I’m thinking about the (far) future of my Lightroom catalogue and how these hundreds of thousands of images will look like in 20-30 years from now. Are they gonna change slightly (or drastically) due to the software changes, or they will look exactly the same as I edited them. I’m talking about DNGs here, not TIFFs and JPGs.
I use several 3rd party profiles, including NLP, and I’m wondering, what would happen when NLP doesn’t exist anymore and when it’s not updated anymore, even though Adobe continues to update Lightroom. Is there a danger that somewhere down the road, our conversions with NLP will be useless and we’ll have to convert them manually again. For example, in 20 yeas I cannot find the right profile anywhere and I have 60,000 photos embedded with that profile. Or simply Lightroom changes so much that they don’t support profiles as we know them today, and since NLP doesn’t exists anymore, there’s nobody to update to the new version.
We never know what will hit us in the long term. The safest bet is to store photos in a well known format instead of a recipe stored in a database in an application that might go away at some point in time.
For electronic storage, this format is probably TIFF, which has been around for a long time. And how about a good old print? Not practical if we want to safeguard our umpty-thousand images…but allows us to see images without batteries or power supply.
Technology moves very quickly, for instance desktop computers are being displaced by tablets and/or phones and look at the way hardware has changed over the last 20 years - SCSI, Firewire, USB, USB2, USB3, Lightning etc. One wonders how long cameras can continue to be made profitably now that everyone is using their phones. You mention your Lightroom Catalogue, I’m still using Lightroom 6.14 Perpetual because I know that I can run it on my computers for as long as I need to, I own it in effect. ‘Upgrading’ to the subscription service means that catalogues are upgraded and if I were to choose to stop the subscription I’d be left pretty high and dry. Yes, you can continue to use the Library, but that’s not a lot of consolation, could you export the images as tiffs after you stop the subscription? I don’t know the answer to that.
I wonder how long Adobe will continue to support LR Classic, you have to know what you’re looking for to find it on their site, you are pushed instead towards the dumbed-down Cloud-based version with its hosting options.
So I agree, tiffs seem like the best option for longevity, or indeed prints. However practical long-time preservation of digital images, through generations, passing down through your family perhaps, it seems pretty unviable. I have my grandfather’s negatives and prints, some over 100 years old, I don’t see that working with digital.
The Adobe CC manager just offered to update Lr 11 to Lightroom version 12.
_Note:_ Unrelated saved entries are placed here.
Learned estimates of DFT results (not simulated directly).

| crystal | space group | case | method | result |
|---|---|---|---|---|
| Cs3GaBi2 | Ibam | at 300 K | ML-r2SCAN+rVV10 | phonon thermal conductivity of the isotopically pure crystal 0.44 W m⁻¹ K⁻¹ |
| Sn (100) deposited on Si3N4 (0001) (α-silicon nitride type) | - | - | ML-r2SCAN+rVV10 with HSE06 band edges | E_c − E_F at the interface 4.04 eV |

# Properties predicted by machine learning for possibly hypothetical materials (not calculations)

formula & symmetry & theory & remark & result \\
\hline
AgNbO$_3$/KTa$_{0.25}$Sb$_{0.75}$O$_3$ heterostructure, pseudomorphic on AgNbO$_3$(001) & - & an ML model of a dielectric-dependent hybrid + spin-orbit coupling & this method failed a lab check & valence-band edge of AgNbO$_3$ above that of KTa$_{0.25}$Sb$_{0.75}$O$_3$ 1.32 eV \\
Ag2CuVTe4 & P-42m & ML-r2SCAN+rVV10 & - & bulk elastic modulus 25.5 GPa \\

orthorhombic Rb₂SrSe₅S (space group Pmmn, #59) | ML-r2SCAN+rVV10 | electron effective mass m*: 0.50 m_0
monoclinic KAuGeS₃ (space group P2₁/c, #14) | ML-r2SCAN+rVV10 | electron effective mass m*: 0.70 m_0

Properties predicted by machine learning for materials that may not exist (not simulated directly)

* Be<sub>2</sub>GaPN<sub>4</sub> in Pnma: ML-r2SCAN mean lattice thermal conductivity with one isotope of each element at 300 K by the Boltzmann equation in r2SCAN 54 W/(m K)
* GaAs/SiGe (Ge content 40.625%) heterostructure on a (110) Ge substrate: ML-HSE06 + spin-orbit coupling (remark: this method failed a lab check) hole barrier from the first layer into the second -0.18 eV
Estimates, from a fitted model

Table. ML-estimated lattice contribution to the thermal conductivity [W/(m K)].
SrMgSb = 2.6
Sr0.94Ni3.6Pd0.4Sb12.08 = 1.6
Ca0.27Pr0.63Fe4Sb12 = 1.2
RuGe0.1Sb2Te0.9 = 1.3
CaIn2Sb2 = 2.0
P-1 Cs3Pr3Zr4O16 = 2.2
InGa5Al = 2.1
EuCuSn = 3.0
AgFeAs = 2.0
La0.29Y0.71Pd2 = 2.2
Ba2Zn2As3 = 1.4
Tl3GeSbO7 = 1.1
Sr5In2Ga6 = 1.7
NaBeP = 10
Fm-3m PbTe0.4Se0.6 = 1.4
CoSn3 = 2.1
Fe0.43Cu0.43IrSb = 3.2
ZnBIr3 = 5.4
P-3m1 SnSb3ScS7 = 1.0
Ce25Pd49P33 = 2.5
LiY2ClO6 = 2.1
Pb0.98Pd0.02S = 1.9
TaCoGe = 14
Zr6Ni7Si16 = 10
Sr3AsPb = 0.9
tetragonal Al0.6Ga0.4CuTe2 (I-42d) = 5.8
PbNb3.8Ta0.2S8 = 3.3
ZrZnCu2SnSe6 = 1.4
MnNi0.3Cu0.7Sb = 3.2
Sr3Cr3CuTeO9 = 3.1
TiCu2P2Pd2 = 2.0
BaAg2Te2 = 0.50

Note: This is an update with a major release number change and you might want to backup your catalog for fallback, should you need it.
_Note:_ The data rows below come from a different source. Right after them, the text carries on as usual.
Estimates from a network trained on simulations for possibly hypothetical materials (not simulated directly)

compound, theory, remark, Schottky barrier Φ_n [eV]
FePt(001)/GdScO3(001) interface, ML-r²SCAN+rVV10 with HSE06 band edges, this method failed a lab check; 4f levels left out, 2.58
Nb3B4(101)/SnF3(100) interface, ML-r²SCAN+rVV10 with HSE06 band edges, this method failed a lab check, 1.12
Ru7B3(0001)/SrN6(001) interface, ML-r²SCAN+rVV10 with HSE06 band edges, this method failed a lab check, 2.19
V5Si3(100)/Bi2Se3(0001) interface, ML-r²SCAN+rVV10 with HSE06 band edges, this method failed a lab check, -0.48
Cu(100)/NiSi3P4(100) interface, ML-r²SCAN+rVV10 with HSE06 band edges, this method failed a lab check, 0.58
"Ni2Si(101)/YTaO4(010) interface, coincidence cell 3", ML-r²SCAN+rVV10 with HSE06 band edges, this method failed a lab check, 0.99
NdSb(100)/rhombohedral Ga2O3(0001) interface, ML-r²SCAN+rVV10 with HSE06 band edges, this method failed a lab check; 4f levels left out, 0.74
NbTe2(20-1)/As2SO6(001) interface, ML-r²SCAN+rVV10 with HSE06 band edges, this method failed a lab check, 2.84
"In(110)/InF3(10-14) interface, coincidence cell 2", ML-r²SCAN+rVV10 with HSE06 band edges, this method failed a lab check, 0.96
Pnma IrSi(101) on I-42m Cu2HgGeS4(110), ML-r²SCAN+rVV10 with HSE06 band edges, this method failed a lab check, 0.34
Pnma SrRuO3(010) on P-3m1 CaMg2As2(0001), ML-r²SCAN+rVV10 with HSE06 band edges, this method failed a lab check, 1.40
"PtSn2(110)/GeSb2Te4(0001) interface, coincidence cell 2", ML-r²SCAN+rVV10 with HSE06 band edges, this method failed a lab check, -0.01
Ir(111)/ZnO(10-10) interface, ML-r²SCAN+rVV10 with HSE06 band edges, this method failed a lab check, 0.47
TiW(100) [bcc (100)]/CaF2(110) interface, ML-r²SCAN+rVV10 with HSE06 band edges, this method failed a lab check, 2.17
ScB2(11-20)/SiC2N4(110) interface, ML-r²SCAN+rVV10 with HSE06 band edges, this method failed a lab check, 2.57
P63/mmc Ru(0001) on Fm-3m Na2O(111), ML-r²SCAN+rVV10 with HSE06 band edges, this method failed a lab check, 2.71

1. amorphous Ga30Sb70: an ML model of a learned potential mass density (ρ) 5.51 g/cm³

A bit puzzled by your question. Changes to your software and file formats will be incremental; as changes are introduced, you will update your software and apply any format changes as they evolve.
Adobe’s official preference for long term archiving of files is to use TIFF, in spite of the fact that they actually created PSD. Adobe also pioneered DNG, and it is their expectation that this, too, will become an ISO recognised file format. As it is, it is a de-facto ISO format, a technical difference more than anything.
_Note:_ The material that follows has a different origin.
# ML estimates for materials that may not exist (not simulated directly)

With ML-r2SCAN meta-GGA, we obtain for VMg2CoN4 (P2_1/c) an estimated energy band gap of 0.35 eV.

With ML-HSE06 hybrid DFT, we obtain for IrNbF6 (Cm) an estimated energy band gap of 2.10 eV.

With ML-r²SCAN+rVV10, we obtain for Na2Ge2Se3 (I-4m2) an estimated energy band gap of 0.81 eV.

Rest assured that there will be something which will manage your files in the future; for example Photoshop (a single function software) dates from 1987 and survives. Some of us remember Apple’s Aperture, which likely inspired Adobe to invest heavily into Lightroom. As they have a monopoly on this dual function software at the moment, it’s hard to imagine that changing in the future. If Adobe are stupid enough to continue to push people to use their crappy Lightroom Cloud version, someone will no doubt develop a LR C replacement.
Long term archiving usually requires a migration to newer technologies every nn years. I’ts not just about the image files themselves, but also about metadata. Keeping the image files should be a lesser issue than keeping metadata, development settings etc. Also, the data carrier can age or die. Staying on top of these things requires some thought, preparation and action.
Just to answer my own question, it seems that you can. You can’t use Develop or Maps but you can use Quick Develop from the Library. You can continue to import and export and you can edit (presumably as a 16-bit tiff or psd) in a third-party program and the result comes back in to the Lightroom catalogue. If you are importing RAW files then that camera would have to be supported by that version of Lightroom and its associated Adobe Camera Raw. Not a CC subscriber so just going from what I’ve seen on the web. Official Adobe guidance here.
“You can continue to access all your photos on your local hard drive through Lightroom for the desktop. You can continue to import and organize photos and output your edited photos through Export, Publish, Print, Web, or Slideshow. Access to the Develop & Map modules and Lightroom for mobile is not available after your membership ends.”